Your instructions
Beginning with the first line of the data below, extract each line up to and including the one containing "Å³/atom (diffraction) |". Copy them exactly and add nothing.

Dataset extract
+===+
| compound | space group | case | theory | remark | result | observed |
|---|---|---|---|---|---|---|
| barium tetragermanate (BaGe4O9) | P321 | biaxially strained by -0.8% in the (11-20) plane | rigid-ion Morse (force field) | - | atomic volume 13.9 Å^3/atom | unstrained BaGe4O9 (P3): volume = 13.17 Å³/atom (diffraction) |
| Al2Pt3Cu3Ni2 | Pm | - | r2SCAN | doubtful: the result may have an error that comes from the set-up or the analysis | mean distance between the Pt site and its first-shell neighbors 2.714 Å | - |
+===+
Task result
| compound | space group | case | theory | remark | result | observed |
|---|---|---|---|---|---|---|
| barium tetragermanate (BaGe4O9) | P321 | biaxially strained by -0.8% in the (11-20) plane | rigid-ion Morse (force field) | - | atomic volume 13.9 Å^3/atom | unstrained BaGe4O9 (P3): volume = 13.17 Å³/atom (diffraction) |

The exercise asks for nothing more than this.